**About this exercise:**
List every person that the mailing-list reply below, about the discard-or-zeroout ioctl patch, names as the writer of a message.

**Document extract:**

◆ ◆ ◆ ◆

Re: [PATCH] block: create ioctl to discard-or-zeroout a range of blocks

From: Darrick J. Wong
Date: Fri Nov 13 2015 - 16:36:54 EST


On Fri, Nov 13, 2015 at 08:47:20AM -0700, Jens Axboe wrote:
> On 11/10/2015 11:14 PM, Darrick J. Wong wrote:
> >On Wed, Nov 11, 2015 at 05:30:07AM +0000, Seymour, Shane M wrote:
> >>A quick question about this part of the patch:
> >>
> >>>+ uint64_t end = start + len - 1;
> >>
> >>>+ if (end >= i_size_read(bdev->bd_inode))

◆ ◆ ◆ ◆

**Available data:**
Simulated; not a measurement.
{"material": "amorphous BeSrO₂ on 4H-SiC", "family": "amorphous insulators on GaN and silicon carbide", "design": {"channel": "4H-SiC", "host": "Sr", "guest": "Be", "share": 0.5, "nitrogen": 0}, "what": "one periodic stack of amorphous BeSrO₂ and 4H-SiC(0001), with two interfaces", "formula": "Be28Sr28C120H24O68Si120", "method": "Quenched from the melt with the learned potential PET-MAD, and partly relaxed in r²SCAN with the channel's inner planes held. The barriers use this stack's line-up, HSE06 edges for the channel, and dielectric-dependent PBE0 edges for the vibrating glass. The channel is two mirrored halves, whose backs are capped with hydrogen and face each other across a gap.", "check_against_measurements": {"summary": "Barriers for holes were compared with 18 photoemission values from three groups, mostly of simple oxides on GaN. A change of insulator within one group's values was 0.63 eV off, against 1.03 eV for predicting no change, but among the metal oxides alone it was hardly better than predicting no change. Barriers for electrons failed the same check (1.6 eV off, no better than no change), and oxynitrides, the interface's own dipole and the other properties are unchecked.", "properties": {"barrier for holes": {"bar": "missed, with an error in a change of 0.63 eV, where 0.5 was allowed and predicting no change gives 1.03", "least_change_taken_as_resolved": "0.65 eV"}}, "failed": {"barrier for electrons": "an error in a change of 1.63 eV, against a bar of 0.50 and 1.60 for predicting no change"}}, "known_limit": "Against 12 measured cases on GaN and SiC, ten of this method's conduction edges were within about 0.8 eV, as often high as low. MgO's was about 3 eV too low, and that of an oxide of Al and Ti 1.5 eV too high. So a change in the barrier for electrons between insulators was no better than predicting none.", "caveats": ["By our own rule, a cell is partly crystallised if its cations' strongest Bragg peak is over half a perfect crystal's. Glassy ones have 0.15 to 0.4 of it, and some lie between.", "The hybrid's gaps of these glasses can miss those of real films by about 2 eV either way. Silica's is 9.9 eV against a measured 8.9 (Afanas'ev and Stesmans, 2000), and MgO's barriers on GaN are 2.3 eV for holes and 0.1 for electrons, against a measured 1.2 and 2.8 (Supardan and colleagues, 2019)."], "quench_ps": 13.8, "partly_crystallised": false, "strongest_bragg_peak_of_the_cations": 0.119, "barriers_ev": {"electrons": -0.533, "holes": 3.039}, "r2scan_gap_at_one_k_point_ev": 0.854, "largest_force_left_ev_angstrom": 0.24, "structure_from_learned_potential": {"lattice_angstrom": [[9.228, 5.328, 0.0], [-9.228, 5.328, 0.0], [0.0, 0.0, 48.455]], "sites_fractional": [["Si", 0.0002, 0.5083, 0.5642], ["Si", 0.175, 0.8378, 0.5647], ["Si", 0.0051, 0.0022, 0.5684], ["Si", 0.1684, 0.3359, 0.5659], ["Si", 0.3302, 0.664, 0.5648], ["Si", 0.3389, 0.1675, 0.565], ["Si", 0.4952, 0.4998, 0.5655], ["Si", 0.6647, 0.8338, 0.5687], ["Si", 0.5026, 0.0049, 0.5661], ["Si", 0.6726, 0.3447, 0.5659], ["Si", 0.8353, 0.67, 0.5664], ["Si", 0.8362, 0.175, 0.5695], ["C", 0.1687, 0.6697, 0.5516], ["C", 0.3383, 0.0032, 0.5511], ["C", 0.1689, 0.1683, 0.5537], ["C", 0.3321, 0.5001, 0.5513], ["C", 0.5003, 0.8352, 0.5538], ["C", 0.5025, 0.3371, 0.5527], ["C", 0.6665, 0.6688, 0.5541], ["C", 0.835, 0.0036, 0.5557], ["C", 0.6703, 0.1727, 0.5543], ["C", 0.8345, 0.5062, 0.5512], ["C", 0.0033, 0.8362, 0.5537], ["C", 0.0008, 0.337, 0.5538], ["Si", 0.167, 0.6672, 0.5132], ["Si", 0.3343, 0.0005, 0.5131], ["Si", 0.1666, 0.1666, 0.5142], ["Si", 0.3329, 0.4997, 0.5132], ["Si", 0.5004, 0.8338, 0.5143], ["Si", 0.5005, 0.334, 0.5137], ["Si", 0.6667, 0.6673, 0.5144], ["Si", 0.8335, 0.0008, 0.5152], ["Si", 0.6677, 0.1677, 0.5145], ["Si", 0.8332, 0.5011, 0.5132], ["Si", 0.0002, 0.8339, 0.5142], ["Si", 0.9996, 0.3333, 0.5143], ["C", 0.1667, 0.5, 0.5007], ["C", 0.3333, 0.8333, 0.5007], ["C", 0.1667, 1.0, 0.5007], ["C", 0.3333, 0.3333, 0.5007], ["C", 0.5, 0.6667, 0.5007], ["C", 0.5, 0.1667, 0.5007], ["C", 0.6667, 0.5, 0.5007], ["C", 0.8333, 0.8333, 0.5007], ["C", 0.6667, 1.0, 0.5007], ["C", 0.8333, 0.3333, 0.5007], ["C", 0.0, 0.6667, 0.5007], ["C", 0.0, 0.1667, 0.5007], ["Si", 0.1667, 0.5, 0.4616], ["Si", 0.3333, 0.8333, 0.4616], ["Si", 0.1667, 1.0, 0.4616], ["Si", 0.3333, 0.3333, 0.4616], ["Si", 0.5, 0.6667, 0.4616], ["Si", 0.5, 0.1667, 0.4616], ["Si", 0.6667, 0.5, 0.4616], ["Si", 0.8333, 0.8333, 0.4616], ["Si", 0.6667, 1.0, 0.4616], ["Si", 0.8333, 0.3333, 0.4616], ["Si", 0.0, 0.6667, 0.4616], ["Si", 0.0, 0.1667, 0.4616], ["C", 0.1667, 0.6667, 0.4486], ["C", 0.3333, 0.0, 0.4486], ["C", 0.1667, 0.1667, 0.4486], ["C", 0.3333, 0.5, 0.4486], ["C", 0.5, 0.8333, 0.4486], ["C", 0.5, 0.3333, 0.4486], ["C", 0.6667, 0.6667, 0.4486], ["C", 0.8333, 0.0, 0.4486], ["C", 0.6667, 0.1667, 0.4486], ["C", 0.8333, 0.5, 0.4486], ["C", 0.0, 0.8333, 0.4486], ["C", 0.0, 0.3333, 0.4486], ["Si", 0.1667, 0.6667, 0.4097], ["Si", 0.3333, 0.0, 0.4097], ["Si", 0.1667, 0.1667, 0.4097], ["Si", 0.3333, 0.5, 0.4097], ["Si", 0.5, 0.8333, 0.4097], ["Si", 0.5, 0.3333, 0.4097], ["Si", 0.6667, 0.6667, 0.4097], ["Si", 0.8333, 0.0, 0.4097], ["Si", 0.6667, 0.1667, 0.4097], ["Si", 0.8333, 0.5, 0.4097], ["Si", 0.0, 0.8333, 0.4097], ["Si", 0.0, 0.3333, 0.4097], ["C", 1.0, 0.5, 0.3968], ["C", 0.1667, 0.8333, 0.3968], ["C", 0.0, 0.0, 0.3968], ["C", 0.1667, 0.3333, 0.3968], ["C", 0.3333, 0.6667, 0.3968], ["C", 0.3333, 0.1667, 0.3968], ["C", 0.5, 0.5, 0.3968], ["C", 0.6667, 0.8333, 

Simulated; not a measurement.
{"formula": "Pr2O3", "space_group": "Ia-3", "property": "infrared spectrum", "method": {"name": "r²SCAN, from the harmonic vibrations at Γ and the Born charges", "program": "our DFT code", "known_error": "In our tests of r²SCAN on 200 measured infrared and Raman lines of 41 crystals, half of the frequencies were within 1.6% and nine in ten within 7%, soft ones worst, but no intensity was compared with a measurement; none of those tests used our PAW files with 4f in the core."}, "notes": ["By symmetry, the optical modes are 4Ag + 4Eg + 14Tg, seen in Raman spectra alone; 16Tu, seen in infrared spectra alone; and 5Au + 5Eu, seen in neither.", "Only a few kinds of bond are examined in naming a mode's motion, so it may also stretch others.", "The lines are at their harmonic, transverse frequencies. Stability away from Γ wasn't calculated. Intensities are areas, averaged over directions and for a mole of the formula as it's written. A relative one has the largest as 100, and is null where symmetry forbids the line. Only the main shares of the kinetic energy are given.", "The remaining notes are on the crystal's structure and ground state.", "Pr is calculated as trivalent, with its 4f electrons held in the core, so their moment and levels are left out. Its PAW file is pslibrary's, regenerated with an added f projector that was set by agreement with VASP.", "Pr's filled 4f level can really lie above the anions' bands, and narrow the gap greatly.", "The gap in r²SCAN is usually too narrow, unless a real 4f level lies inside it."], "values": {"infrared_active_lines": 16, "strongest_line_cm-1": 249, "its_intensity_km_per_mol": 1811, "total_intensity_km_per_mol": 4380, "highest_polar_longitudinal_frequency_cm-1": 559, "lines": [{"frequency_cm-1": 77, "symmetry": "Au", "relative_intensity": null, "raman_active": false, "kinetic_energy": "Pr 95%"}, {"frequency_cm-1": 83, "symmetry": "Tu", "relative_intensity": 0, "raman_active": false, "kinetic_energy": "Pr 93%"}, {"frequency_cm-1": 92, "symmetry": "Eu", "relative_intensity": null, "raman_active": false, "kinetic_energy": "Pr 94%"}, {"frequency_cm-1": 94, "symmetry": "Tg", "relative_intensity": null, "raman_active": true, "kinetic_energy": "Pr 93%"}, {"frequency_cm-1": 98, "symmetry": "Tg", "relative_intensity": null, "raman_active": true, "kinetic_energy": "Pr 95%"}, {"frequency_cm-1": 114, "symmetry": "Tu", "relative_intensity": 0, "raman_active": false, "kinetic_energy": "Pr 96%"}, {"frequency_cm-1": 118, "symmetry": "Ag", "relative_intensity": null, "raman_active": true, "kinetic_energy": "Pr 94%"}, {"frequency_cm-1": 124, "symmetry": "Tu", "relative_intensity": 0, "raman_active": false, "kinetic_energy": "Pr 96%"}, {"frequency_cm-1": 131, "symmetry": "Tu", "relative_intensity": 0, "raman_active": false, "kinetic_energy": "Pr 98%"}, {"frequency_cm-1": 137, "symmetry": "Tg", "relative_intensity": null, "raman_active": true, "kinetic_energy": "Pr 96%"}, {"frequency_cm-1": 145, "symmetry": "Tu", "relative_intensity": 0, "raman_active": false, "kinetic_energy": "Pr 96%"}, {"frequency_cm-1": 147, "symmetry": "Eg", "relative_intensity": null, "raman_active": true, "kinetic_energy": "Pr 95%"}, {"frequency_cm-1": 172, "symmetry": "Au", "relative_intensity": null, "raman_active": false, "kinetic_energy": "Pr 94%"}, {"frequency_cm-1": 178, "symmetry": "Tg", "relative_intensity": null, "raman_active": true, "kinetic_energy": "Pr 94%"}, {"frequency_cm-1": 182, "symmetry": "Tu", "relative_intensity": 0, "raman_active": false, "kinetic_energy": "Pr 91%"}, {"frequency_cm-1": 183, "symmetry": "Eu", "relative_intensity": null, "raman_active": false, "kinetic_energy": "Pr 95%"}, {"frequency_cm-1": 184, "symmetry": "Tg", "relative_intensity": null, "raman_active": true, "kinetic_energy": "Pr 95%"}, {"frequency_cm-1": 222, "symmetry": "Tu", "relative_intensity": 0, "raman_active": false, "kinetic_energy": "Pr 99%"}, {"frequency_cm-1": 249, "symmetry": "Tu", "relative_intensity": 100, "raman_active": false, "kinetic_energy": "O 87%", "motion": "stretches Pr–O"}, {"frequency_cm-1": 266, "symmetry": "Au", "relative_intensity": null, "raman_active": false, "kinetic_energy": "O 95%", "motion": "stretches Pr–O"}, {"frequency_cm-1": 277, "symmetry": "Tu", "relative_intensity": 17, "raman_active": false, "kinetic_energy": "O 91%", "motion": "stretches Pr–O"}, {"frequency_cm-1": 280, "symmetry": "Tg", "relative_intensity": null, "raman_active": true, "kinetic_energy": "O 95%", "motion": "stretches Pr–O"}, {"frequency_cm-1": 283, "symmetry": "Tg", "relative_intensity": null, "raman_active": true, "kinetic_energy": "O 98%", "motion": "stretches Pr–O"}, {"frequency_cm-1": 291, "symmetry": "Tu", "relative_intensity": 16, "raman_active": false, "kinetic_energy": "O 94%", "motion": "stretches Pr–O"}, {"frequency_cm-1": 294, "symmetry": "Eg", "relative_intensity": null, "raman_active": true, "kinetic_energy": "O 98%", "motion": "stretches Pr–O"}, {"frequency_cm-1": 302, "symmetry": "Eu", "relative_intensity": null, "raman_active": false, "kinetic_energy": "O 97%", "motion": "stretches Pr–O"}, {"frequency_cm-1": 306, "symmetry": "Tu", "relative_intensity": 9, "raman_active": false, "kinetic_energy": "O 97%", "motion": "stretches Pr–O"}, {"frequency_cm-1": 319, "symmetry": "Tg", "relative_intensity": null, "raman_active": true, "kinetic_energy": "O 98%", "motion": "stretches Pr–O"}, {"frequency_cm-1": 322, "symmetry": "Tu", "relative_intensity": 74, "raman_active": false, "kinetic_energy": "O 93%", "motion": "stretches Pr–O"}, {"frequency_cm-1": 329, "symmetry": "Ag", "relative_intensity": null, "raman_active": true, "kinetic_energy": "O 98%"}, {"frequency_cm-1": 345, "symmetry": "Tg", "relative_intensity": null, "raman_active": true, "kinetic_energy": "O 97%", "motion": "stretches Pr–O"}, {"frequency_cm-1": 352, "symmetry": "Eu", "relative_intensity": null, "raman_active": false, "kinetic_energy": "O 96%", "motion": "stretches Pr–O"}, {"frequency_cm-1": 353, "symmetry": "Eg", "relative_intensity": null, "raman_active": true, "kinetic_energy": "O 97%", "motion": "stretches Pr–O"}, {"frequency_cm-1": 354, "symmetry": "Tu", "relative_intensity": 13, "raman_active": false, "kinetic_energy": "O 97%", "motion": "stretches Pr–O"}, {"frequency_cm-1": 355, "symmetry": "Tg", "relative_intensity": null, "raman_active": true, "kinetic_energy": "O 95%", "motion": "stretches Pr–O"}, {"frequency_cm-1": 371, "symmetry": "Ag", "relative_intensity": null, "raman_active": true, "kinetic_energy": "O 95%", "motion": "stretches Pr–O"}, {"frequency_cm-1": 389, "symmetry": "Tg", "relative_intensity": null, "raman_active": true, "kinetic_energy": "O 97%", "motion": "stretches Pr–O"}, {"frequency_cm-1": 396, "symmetry": "Au", "relative_intensity": null, "raman_active": false, "kinetic_energy": "O 97%", "motion": "stretches Pr–O"}, {"frequency_cm-1": 400, "symmetry": "Tu", "relative_intensity": 3, "raman_active": false, "kinetic_energy": "O 98%", "motion": "stretches Pr–O"}, {"frequency_cm-1": 415, "symmetry": "Tg", "relative_intensity": null, "raman_active": true, "kinetic_energy": "O 99%", "motion": "stretches Pr–O"}, {"frequency_cm-1": 420, "symmetry": "Tu", "relative_intensity": 1, "raman_active": false, "kinetic_energy": "O 99%", "motion": "stretches Pr–O"}, {"frequency_cm-1": 461, "symmetry": "Au", "relative_intensity": null, "raman_active": false, "kinetic_energy": "O 97%", "motion": "stretches Pr–O"}, {"frequency_cm-1": 491, "symmetry": "Tg", "relative_intensity": null, "raman_active": true, "kinetic_energy": "O 97%", "motion": "stretches Pr–O"}, {"frequency_cm-1": 511, "symmetry": "Tu", "relative_intensity": 7, "raman_active": false, "kinetic_energy": "O 96%", "motion": "stretches Pr–O"}, {"frequency_cm-1": 518, "symmetry": "Ag", "relative_intensity": null, "raman_active": true, "kinetic_energy": "O 100%", "motion": "stretches Pr–O"}, {"frequency_cm-1": 526, "symmetry": "Eg", "relative_intensity": null, "raman_active": true, "kinetic_energy": "O 100%", "motion": "stretches Pr–O"}, {"frequency_cm-1": 535, "symmetry": "Eu", "relative_intensity": null, "raman_active": false, "kinetic_energy": "O 97%", "motion": "stretches Pr–O"}, {"frequency_cm-1": 539, "symmetry": "Tg", "relative_intensity": null, "raman_active": true, "kinetic_energy": "O 97%", "motion": "stretches Pr–O"}]}, "structure": {"cell": {"a": 11.264}, "sites": [["Pr", "8a", 0, 0, 0], ["Pr", "24d", 0.2804, 0, 0.25], ["O", "48e", 0.1007, 0.1406, 0.6284]], "relaxed_in": "r²SCAN", "starting_structure": "a calculated one from the Materials Project"}, "ground_state": {"method": "r²SCAN", "program": "our DFT code", "energy_above_hull_meV_per_atom": 0, "magnetic_order_without_4f_moments": "none"}, "notes_on_the_results": {"notes": ["The Born charges, as means over directions and each element's atoms, are 3.89 for Pr and −2.59 for O. A line's dipole needn't follow from the mean Born charges, since their principal values run from 2.97 to 4.58 for Pr. A flat surface's strongest phonon polariton, at which the permittivity is −1, lies at 535 cm⁻¹, and most of its motion is that of lines of higher frequency than the one at 249 cm⁻¹."]}, "run_times": {"this_property": ["Our DFT code, r²SCAN DFPT Γ-point phonons, permittivity and Born charges with their ground state (40 atoms, 3×3×3 k-mesh): 14 min on 16 vCPUs (AMD EPYC)."]}}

◆ ◆ ◆ ◆

**Written reply:**
Darrick J. Wong
Jens Axboe
Seymour, Shane M